**TASK STATEMENT**: When you reach the line in the listing below that contains "crystal & space group & theory & result \\", begin returning lines exactly as written, and stop after the line that contains "Ni2Cu7Te12 & P-31m". Return no other lines.

**MATERIAL PROVIDED**:
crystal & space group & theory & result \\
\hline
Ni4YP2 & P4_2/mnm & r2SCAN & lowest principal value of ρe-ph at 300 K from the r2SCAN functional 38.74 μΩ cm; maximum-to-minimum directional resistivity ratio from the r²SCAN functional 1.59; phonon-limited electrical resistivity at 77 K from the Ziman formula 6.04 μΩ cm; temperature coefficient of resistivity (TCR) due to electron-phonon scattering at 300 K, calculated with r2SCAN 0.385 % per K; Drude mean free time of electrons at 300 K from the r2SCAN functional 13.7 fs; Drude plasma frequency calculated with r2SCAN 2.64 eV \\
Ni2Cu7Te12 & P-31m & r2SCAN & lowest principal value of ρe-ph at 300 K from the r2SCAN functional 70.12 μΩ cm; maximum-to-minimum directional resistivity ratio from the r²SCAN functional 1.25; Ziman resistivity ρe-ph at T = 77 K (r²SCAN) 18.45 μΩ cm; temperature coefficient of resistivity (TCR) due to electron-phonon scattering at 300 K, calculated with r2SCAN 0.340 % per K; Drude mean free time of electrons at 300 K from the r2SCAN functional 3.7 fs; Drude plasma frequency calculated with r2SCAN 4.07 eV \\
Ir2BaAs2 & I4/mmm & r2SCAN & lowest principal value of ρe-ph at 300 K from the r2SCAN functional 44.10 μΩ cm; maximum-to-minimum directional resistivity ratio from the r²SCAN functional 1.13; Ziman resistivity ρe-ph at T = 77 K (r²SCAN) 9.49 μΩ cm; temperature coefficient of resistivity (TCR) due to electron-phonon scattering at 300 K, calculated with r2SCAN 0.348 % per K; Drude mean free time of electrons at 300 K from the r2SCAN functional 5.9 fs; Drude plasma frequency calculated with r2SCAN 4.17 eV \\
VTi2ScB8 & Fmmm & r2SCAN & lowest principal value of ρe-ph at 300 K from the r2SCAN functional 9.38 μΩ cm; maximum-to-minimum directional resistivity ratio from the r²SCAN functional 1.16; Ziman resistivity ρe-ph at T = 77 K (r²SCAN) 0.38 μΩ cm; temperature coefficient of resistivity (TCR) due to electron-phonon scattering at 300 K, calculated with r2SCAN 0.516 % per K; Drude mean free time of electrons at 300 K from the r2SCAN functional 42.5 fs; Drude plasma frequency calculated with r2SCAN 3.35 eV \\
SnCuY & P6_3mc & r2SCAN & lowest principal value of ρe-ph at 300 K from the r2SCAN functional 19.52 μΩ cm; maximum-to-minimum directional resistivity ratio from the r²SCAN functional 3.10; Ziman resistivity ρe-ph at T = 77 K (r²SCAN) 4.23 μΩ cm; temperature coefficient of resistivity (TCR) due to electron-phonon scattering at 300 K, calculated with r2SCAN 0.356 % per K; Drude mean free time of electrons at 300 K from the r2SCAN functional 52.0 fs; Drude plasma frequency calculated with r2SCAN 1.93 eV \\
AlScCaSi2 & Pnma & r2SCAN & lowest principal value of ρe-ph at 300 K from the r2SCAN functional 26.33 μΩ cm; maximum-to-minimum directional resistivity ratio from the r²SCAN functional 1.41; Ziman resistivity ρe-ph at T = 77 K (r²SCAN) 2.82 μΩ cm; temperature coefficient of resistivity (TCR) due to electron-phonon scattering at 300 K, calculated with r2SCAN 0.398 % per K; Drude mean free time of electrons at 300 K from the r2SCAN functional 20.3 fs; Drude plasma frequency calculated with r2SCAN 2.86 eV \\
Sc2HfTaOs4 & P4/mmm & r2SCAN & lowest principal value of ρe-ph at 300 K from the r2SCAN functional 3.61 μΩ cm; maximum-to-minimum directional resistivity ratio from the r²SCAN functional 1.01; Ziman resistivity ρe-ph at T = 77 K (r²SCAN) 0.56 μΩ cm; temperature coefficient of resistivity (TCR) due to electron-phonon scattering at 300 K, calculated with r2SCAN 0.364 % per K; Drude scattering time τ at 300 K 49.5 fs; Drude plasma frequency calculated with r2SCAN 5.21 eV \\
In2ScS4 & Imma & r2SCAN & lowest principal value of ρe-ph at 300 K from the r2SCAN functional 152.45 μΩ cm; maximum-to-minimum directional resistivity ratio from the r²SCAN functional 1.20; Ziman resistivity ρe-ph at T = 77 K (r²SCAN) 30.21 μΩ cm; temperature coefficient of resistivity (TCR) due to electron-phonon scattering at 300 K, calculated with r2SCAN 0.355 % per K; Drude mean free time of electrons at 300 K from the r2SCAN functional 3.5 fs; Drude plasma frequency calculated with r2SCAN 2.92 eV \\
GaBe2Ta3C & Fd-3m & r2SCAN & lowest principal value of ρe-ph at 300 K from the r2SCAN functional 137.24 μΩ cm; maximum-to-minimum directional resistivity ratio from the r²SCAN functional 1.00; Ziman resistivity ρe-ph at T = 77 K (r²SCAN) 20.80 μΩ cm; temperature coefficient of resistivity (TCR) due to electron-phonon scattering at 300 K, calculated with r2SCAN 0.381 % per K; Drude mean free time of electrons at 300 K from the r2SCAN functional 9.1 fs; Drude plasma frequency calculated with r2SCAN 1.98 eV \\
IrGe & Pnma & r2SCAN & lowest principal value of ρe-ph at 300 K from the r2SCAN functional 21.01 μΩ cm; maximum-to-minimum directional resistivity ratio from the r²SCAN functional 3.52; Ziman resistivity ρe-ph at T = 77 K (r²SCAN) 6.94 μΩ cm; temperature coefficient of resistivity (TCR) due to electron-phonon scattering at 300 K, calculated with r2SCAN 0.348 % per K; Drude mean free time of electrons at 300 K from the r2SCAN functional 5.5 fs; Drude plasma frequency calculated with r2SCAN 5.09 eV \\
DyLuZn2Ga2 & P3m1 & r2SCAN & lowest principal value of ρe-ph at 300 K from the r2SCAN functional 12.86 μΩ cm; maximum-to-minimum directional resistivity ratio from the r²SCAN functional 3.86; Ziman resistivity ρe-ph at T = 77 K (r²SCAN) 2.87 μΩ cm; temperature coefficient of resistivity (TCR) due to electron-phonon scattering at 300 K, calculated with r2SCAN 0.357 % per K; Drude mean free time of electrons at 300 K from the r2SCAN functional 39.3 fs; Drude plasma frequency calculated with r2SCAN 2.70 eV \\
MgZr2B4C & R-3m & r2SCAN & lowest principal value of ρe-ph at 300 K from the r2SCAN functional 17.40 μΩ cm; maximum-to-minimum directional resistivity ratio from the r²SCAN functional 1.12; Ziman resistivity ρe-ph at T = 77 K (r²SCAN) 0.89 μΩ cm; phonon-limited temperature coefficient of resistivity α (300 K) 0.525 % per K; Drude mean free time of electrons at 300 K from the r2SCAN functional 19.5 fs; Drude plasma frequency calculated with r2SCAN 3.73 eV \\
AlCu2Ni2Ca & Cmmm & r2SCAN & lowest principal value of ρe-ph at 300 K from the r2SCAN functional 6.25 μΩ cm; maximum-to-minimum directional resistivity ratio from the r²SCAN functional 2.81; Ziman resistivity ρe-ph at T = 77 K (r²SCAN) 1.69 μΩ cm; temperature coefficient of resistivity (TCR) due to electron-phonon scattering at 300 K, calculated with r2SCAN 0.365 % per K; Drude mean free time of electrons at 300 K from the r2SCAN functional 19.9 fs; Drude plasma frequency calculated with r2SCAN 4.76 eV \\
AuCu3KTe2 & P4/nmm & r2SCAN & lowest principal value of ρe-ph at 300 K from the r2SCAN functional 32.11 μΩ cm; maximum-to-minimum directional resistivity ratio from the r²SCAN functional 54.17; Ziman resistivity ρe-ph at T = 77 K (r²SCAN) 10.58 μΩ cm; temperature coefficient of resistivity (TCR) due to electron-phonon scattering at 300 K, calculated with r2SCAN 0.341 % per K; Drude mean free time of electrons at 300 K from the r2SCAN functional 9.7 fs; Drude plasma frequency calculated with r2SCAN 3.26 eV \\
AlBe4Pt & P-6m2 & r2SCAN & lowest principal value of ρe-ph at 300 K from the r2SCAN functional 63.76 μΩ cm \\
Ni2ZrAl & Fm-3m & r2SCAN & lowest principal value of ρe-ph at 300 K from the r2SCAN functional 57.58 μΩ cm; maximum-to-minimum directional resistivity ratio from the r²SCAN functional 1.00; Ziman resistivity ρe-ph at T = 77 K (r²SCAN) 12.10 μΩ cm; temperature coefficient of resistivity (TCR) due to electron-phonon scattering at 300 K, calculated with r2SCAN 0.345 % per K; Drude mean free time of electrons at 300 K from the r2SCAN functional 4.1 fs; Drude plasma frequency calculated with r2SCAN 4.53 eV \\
==
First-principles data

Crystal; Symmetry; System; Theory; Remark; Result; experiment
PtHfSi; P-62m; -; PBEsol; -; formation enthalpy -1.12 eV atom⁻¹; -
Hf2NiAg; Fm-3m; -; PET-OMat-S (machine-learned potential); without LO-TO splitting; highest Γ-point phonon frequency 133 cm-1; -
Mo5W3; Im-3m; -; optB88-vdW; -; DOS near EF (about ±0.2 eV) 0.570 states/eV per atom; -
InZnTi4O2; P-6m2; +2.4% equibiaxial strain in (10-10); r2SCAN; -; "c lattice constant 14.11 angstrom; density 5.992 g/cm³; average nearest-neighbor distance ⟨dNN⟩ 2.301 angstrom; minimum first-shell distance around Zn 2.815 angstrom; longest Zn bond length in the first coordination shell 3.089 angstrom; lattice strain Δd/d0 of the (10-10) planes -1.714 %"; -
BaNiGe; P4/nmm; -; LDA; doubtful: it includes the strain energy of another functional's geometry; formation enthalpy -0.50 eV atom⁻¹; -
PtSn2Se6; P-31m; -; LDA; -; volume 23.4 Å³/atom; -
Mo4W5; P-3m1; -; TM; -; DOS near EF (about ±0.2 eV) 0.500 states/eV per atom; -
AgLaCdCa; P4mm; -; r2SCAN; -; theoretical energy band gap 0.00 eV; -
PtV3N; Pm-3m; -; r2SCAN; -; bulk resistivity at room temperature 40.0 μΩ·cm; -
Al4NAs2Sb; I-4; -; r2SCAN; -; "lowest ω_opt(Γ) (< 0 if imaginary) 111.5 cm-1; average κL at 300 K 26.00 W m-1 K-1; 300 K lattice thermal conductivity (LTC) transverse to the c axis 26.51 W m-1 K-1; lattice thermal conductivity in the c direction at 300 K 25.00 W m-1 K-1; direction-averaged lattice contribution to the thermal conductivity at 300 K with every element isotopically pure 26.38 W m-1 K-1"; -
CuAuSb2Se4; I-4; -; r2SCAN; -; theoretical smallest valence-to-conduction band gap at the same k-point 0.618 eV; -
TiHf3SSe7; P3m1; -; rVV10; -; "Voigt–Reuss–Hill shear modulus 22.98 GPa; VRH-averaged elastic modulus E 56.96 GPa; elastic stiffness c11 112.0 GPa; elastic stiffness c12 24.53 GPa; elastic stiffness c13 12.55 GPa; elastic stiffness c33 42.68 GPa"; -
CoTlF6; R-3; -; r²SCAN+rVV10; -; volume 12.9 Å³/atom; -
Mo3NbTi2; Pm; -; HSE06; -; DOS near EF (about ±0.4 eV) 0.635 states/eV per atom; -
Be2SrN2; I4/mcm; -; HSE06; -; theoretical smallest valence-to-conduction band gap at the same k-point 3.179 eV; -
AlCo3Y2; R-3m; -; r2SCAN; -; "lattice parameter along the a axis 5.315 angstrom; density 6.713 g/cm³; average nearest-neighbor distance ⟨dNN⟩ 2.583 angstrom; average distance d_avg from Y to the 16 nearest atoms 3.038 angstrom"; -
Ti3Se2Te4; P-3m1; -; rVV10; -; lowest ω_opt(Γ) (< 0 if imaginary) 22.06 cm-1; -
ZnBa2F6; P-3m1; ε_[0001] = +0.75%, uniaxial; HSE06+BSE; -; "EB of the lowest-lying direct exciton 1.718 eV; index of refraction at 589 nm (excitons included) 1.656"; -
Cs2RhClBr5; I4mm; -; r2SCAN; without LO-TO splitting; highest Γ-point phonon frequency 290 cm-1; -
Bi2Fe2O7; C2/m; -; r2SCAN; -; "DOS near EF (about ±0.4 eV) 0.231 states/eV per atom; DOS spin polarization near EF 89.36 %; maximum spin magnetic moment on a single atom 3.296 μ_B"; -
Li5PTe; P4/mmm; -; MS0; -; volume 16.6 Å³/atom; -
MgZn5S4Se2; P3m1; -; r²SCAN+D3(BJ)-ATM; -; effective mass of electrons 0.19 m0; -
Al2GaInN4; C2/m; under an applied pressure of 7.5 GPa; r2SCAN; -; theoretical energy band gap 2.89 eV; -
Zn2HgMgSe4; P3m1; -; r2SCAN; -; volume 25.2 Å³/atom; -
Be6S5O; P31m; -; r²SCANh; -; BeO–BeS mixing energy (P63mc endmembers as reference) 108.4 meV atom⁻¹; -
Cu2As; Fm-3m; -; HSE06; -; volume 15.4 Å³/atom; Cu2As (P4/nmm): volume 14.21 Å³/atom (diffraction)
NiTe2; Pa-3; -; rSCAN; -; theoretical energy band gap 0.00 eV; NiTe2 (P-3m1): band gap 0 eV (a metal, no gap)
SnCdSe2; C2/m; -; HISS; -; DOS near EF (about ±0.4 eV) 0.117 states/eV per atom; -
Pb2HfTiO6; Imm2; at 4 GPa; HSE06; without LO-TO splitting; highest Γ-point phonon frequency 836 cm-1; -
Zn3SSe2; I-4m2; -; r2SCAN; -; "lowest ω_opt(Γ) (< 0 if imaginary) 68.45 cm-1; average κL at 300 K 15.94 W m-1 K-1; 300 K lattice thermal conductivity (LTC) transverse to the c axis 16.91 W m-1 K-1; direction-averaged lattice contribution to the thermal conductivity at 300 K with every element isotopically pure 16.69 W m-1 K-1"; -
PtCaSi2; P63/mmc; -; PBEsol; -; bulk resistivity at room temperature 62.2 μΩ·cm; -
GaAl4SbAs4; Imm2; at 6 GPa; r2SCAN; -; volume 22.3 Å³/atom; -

**SOLUTION**:
crystal & space group & theory & result \\
\hline
Ni4YP2 & P4_2/mnm & r2SCAN & lowest principal value of ρe-ph at 300 K from the r2SCAN functional 38.74 μΩ cm; maximum-to-minimum directional resistivity ratio from the r²SCAN functional 1.59; phonon-limited electrical resistivity at 77 K from the Ziman formula 6.04 μΩ cm; temperature coefficient of resistivity (TCR) due to electron-phonon scattering at 300 K, calculated with r2SCAN 0.385 % per K; Drude mean free time of electrons at 300 K from the r2SCAN functional 13.7 fs; Drude plasma frequency calculated with r2SCAN 2.64 eV \\
Ni2Cu7Te12 & P-31m & r2SCAN & lowest principal value of ρe-ph at 300 K from the r2SCAN functional 70.12 μΩ cm; maximum-to-minimum directional resistivity ratio from the r²SCAN functional 1.25; Ziman resistivity ρe-ph at T = 77 K (r²SCAN) 18.45 μΩ cm; temperature coefficient of resistivity (TCR) due to electron-phonon scattering at 300 K, calculated with r2SCAN 0.340 % per K; Drude mean free time of electrons at 300 K from the r2SCAN functional 3.7 fs; Drude plasma frequency calculated with r2SCAN 4.07 eV \\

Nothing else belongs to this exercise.